I monitor wrestling message boards all day long and the fact that Iowa has just one or two athletes at the trials this year has been much discussed. However, there are two things the message boards didn’t bring up:
1. The Hawkeye Wrestling Club underwent an overhaul last summer. I think it was part of a long-term plan. A “Trust-The-Process” type plan in which the stable won’t be quite as full for a year or two, but then they reload. Essentially, their graduates will have to go from scholarship athlete to funded pros – that’s Spencer Lee, The Bull, Eierman, perhaps Kemerer and DeSanto. That’s a great deal of top-flight World Team threats. It’s also a lot of dough.

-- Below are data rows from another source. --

# Properties predicted by machine learning for possibly hypothetical materials (not simulated directly)

We ran ML-r2SCAN+rVV10 on F-43m SiGe(110) on I4/mmm BaO2(110), fit 3 (remark: this method failed a lab check) and found that its work of separation W_sep is 1.25 J/m2.
When non-crystalline germanium aluminum magnesium oxide (Ge0.49Al0.27Mg0.24O1.625) is calculated with ML-r2SCAN meta-GGA (remark: a learned potential made the glass), the static dielectric constant is 8.6.
We ran ML-r2SCAN+rVV10 on Fe (110) bonded to SnO2-ended BaSnO3 (001) (remark: this method failed a lab check) and found that its work of separation W_sep is 2.33 J/m2.
We ran ML-r2SCAN+rVV10 on monoclinic CdZnInOF5 [Pc] and found that its m_e* is 0.39 m₀.
When a (12-32) slab of rhombohedral barium technetium oxide (Ba4TcO6) [R-3c] is calculated with ML-r2SCAN meta-GGA, the surface energy γ is 0.80 J/m2.
When Co3GaB2 [C2/m] is calculated with ML-r2SCAN meta-GGA, the ΔH_f is -0.19 eV/atom.
When Ag (110)/single-layer Bi2Se3 is calculated with ML-r2SCAN+rVV10, the work of separation without relaxation is 0.84 J/m2.
We ran ML-r2SCAN+U on monoclinic EuMnSeSO6 [C2/c] and found that its predicted band-gap energy is 0.26 eV.
We ran ML-r2SCAN+rVV10 on hexagonal Ti (0001)/orthorhombic Ag2BaSnS4 (100) (remark: this method failed a lab check) and found that its work of separation W_sep is 2.90 J/m2.
When a (010) slab of triclinic scandium indium sulfide (ScInS3) [P-1] is calculated with ML-r2SCAN meta-GGA, the IP is 6.55 eV.
When tetragonal strontium manganese oxide (SrMnO2) [P-42_1m] is calculated with ML-r2SCAN+U, the predicted band-gap energy is 2.10 eV.
When the cubic Rb2PbCl6 (111)/cubic SrCl2 (111) heterojunction is calculated with ML-r2SCAN+rVV10 with HSE06 band edges, the valence band offset ΔE_v (positive if lower in the substrate) is -0.34 eV.
We ran ML-HSE06 hybrid DFT on the (110) surface of HgCd2OS2 [Cmc21] (from the bulk band edges) and found that its IP is 6.49 eV.
We ran ML-r2SCAN+rVV10 on amorphous Sn50Si24In14Ga12 oxide (remark: a learned potential made the glass) and found that its Young's modulus E is 104 GPa.
When In0.125Al0.6875Ga0.1875As0.5625P0.4375/In0.125Al0.875P on GaAs(110) is calculated with ML-HSE06+SOC (remark: this method failed a lab check), the valence band offset ΔE_v (positive if lower in the second layer) is 0.32 eV.
When MnZnCo2Cu2S6O24 [C2/m] is calculated with ML-r2SCAN+rVV10, the predicted band-gap energy is 0.71 eV.
We ran ML-r2SCAN+rVV10 on amorphous As11Te36Se53 (remark: a learned potential made the glass) and found that its ρ is 4.94 g cm⁻³.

2. The New Room. I don’t know if the reduction in HWC members had a ton to do with the new facility, but I do know it’s taking a lot of bandwidth and attention. In conjunction with item. I would imagine it played a factor. Spend less on athletes for a year and use that money to put in the facility fund. Then fundraise for the new era of HWC athletes.
That’s my theory, anyway. I believe it makes sense, and I also believe that – should that be the case – it was probably a very heady move by TNT.
Your 2021 Olympians! (or who I think wins this weekend)
I have to admit, the cancellations over the past year have made me very International-styles-rusty. I think, if you’re honest with yourself, it’s made us (fans) all rusty. We simply haven’t seen these guys and gals compete as much as we normally do. So my picks will be rather boring, but you can bet your butts there’s gonna be some major curveballs.
50kg – Sarah Hildebrandt over Whitney Conder
53kg – Jacarra Winchester over Katherine Shai
57kg – Helen Maroulis over Jenna Burkert
62kg – Kayla Miracle over Maya Nelson
68kg – Tamyra Stock-Mensah over Kennedy Blades
76kg – Adeline Gray over Victoria Francis
57kg – Daton Fix over Thomas Gilman
65kg – Yianni over Zain Retherford
74kg – Jordan Burroughs over Kyle Dake
86kg – David Taylor over Zahid Valencia
97kg – Kyle Snyder over J’den Cox
125kg – Gable Steveson over Nick Gwiazdowski
60kg – Ildar Hafizov over Max Nowry
67kg – Jamel Johnson over Alejandro Sancho
77kg – Ben Provisor over Pat Smith
87kg – Joe Rau over Alan Vera
97kg – G’Angelo Hancock over Luke Sheridan
130kg – Adam Coon over Cohlton Schultz
Who’s going to Fort Worth!? Say hi. Let’s have a beer.